Pepper, Pepper

Somewhere after Buon Ma Thout but before Nha Trang,
December 31st 2010

It wasn't a vast pepper plantation, but the pepper tree itself far exceeded the size I had always imagined about a pepper tree. Unconsciously, bearing the imagination of pepper just as tiny black seeds and even white sand, I imagined the tree must be a tiny tree as well.

A pepper tree grows by twining up a tree stem like this.

The thin pepper stock will take root on the tree stem as they twine up.

The ultimate sign of pepper...

You see that tiny green bean? That's pepper. To me it looks like bean. But BBC Knowledge called it "berry". Well, who am I to judge BBC's knowledge?

The pepper berries will spread up and change colors from light green to dark green, and then to orange. Unfortunately, when we came, the pepper berries hadn't turned into orange yet.

Black pepper is produced from dried pepper berries that has turned into dark green like the berries on the left side of this picture.

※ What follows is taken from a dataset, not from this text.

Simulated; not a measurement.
{"formula": "RhNb3Te6", "space_group": "P6_322", "property": "plasma frequency and Fermi velocity", "method": {"name": "r²SCAN", "program": "The DFT code and BoltzTraP2 26.3.1", "known_error": "In our tests on 28 metals, its plasma frequencies missed the measured ones by 13% in the median and were mostly too high, most of all in the magnets Fe and FeSn, at 1.7 and 2.6 times the measured."}, "notes": ["BoltzTraP2 interpolated the bands from 640 irreducible k-points. The sums over the Fermi surface are at 300 K, without spin–orbit coupling. The plasma frequency is Drude's, unscreened. All electrons are taken to have one mean free path λ, which isn't calculated. Correlations that make electrons heavier are left out."], "structure": {"cell": {"a": 6.496, "c": 13.355}, "sites": [["Rh", "2c", "1/3", "2/3", 0.25], ["Nb", "2a", 0, 0, 0], ["Nb", "4f", "1/3", "2/3", 0.4986], ["Te", "12i", 0.0061, 0.334, 0.8664]], "relaxed_in": "r²SCAN", "starting_structure": "a guess, made by putting other elements into a known structure and scaling its cell"}, "values": {"plasma_frequency_eV": 1.1, "rms_fermi_velocity_1e5_m_per_s": 1.31, "resistivity_times_mean_free_path_1e-16_ohm_m2": 60.5, "lowest_plasma_frequency_eV": 1.01, "highest_plasma_frequency_eV": 1.26, "resistivity_times_mean_free_path_along_best_axis_1e-16_ohm_m2": 52.0, "resistivity_times_mean_free_path_along_worst_axis_1e-16_ohm_m2": 65.9}, "ground_state": {"method": "r²SCAN", "program": "dft", "energy_above_hull_meV_per_atom": 53, "magnetic_order": "none"}, "notes_on_the_results": {"notes": ["The plasma frequency is 1.01 eV in the ab plane and 1.26 along c, with a root mean square of 1.10. On their own k-mesh, these sums have 0.66 states per eV and atom at the Fermi level.", "The resistivity times λ is 65.9 × 10⁻¹⁶ Ω m² in the ab plane and 52.0 along c, with a harmonic mean of 60.5."]}, "run_times": {"this_property": ["r²SCAN single point with band energies, 9 runs (20 atoms, 108 k-points): from 28 s (bands at 24 k-points) to 5.0 min (bands at 320 k-points) on 16 vCPUs (Intel Xeon), summing to 23 min.", "BoltzTraP2, band interpolation and Boltzmann transport, 5 runs (20 atoms, 7 bands): from 2 s (24 irreducible k-points) to 7 s (640 irreducible k-points) on 4 vCPUs (AMD EPYC), summing to 16 s.", "Together these used 6.2 vCPU-hours."]}}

But, to produce white pepper, first one has to wait until the pepper berries turn into orange. And then, the beans have to be peeled like the berry on the right side of this picture. Before being dried under the sun, that peeled white berry inside has to be washed first. That's why white pepper is more expensive that black pepper. Not only because the process takes longer, but also because you will need more pepper berries to get, let's say one kilo, of white pepper than of black pepper.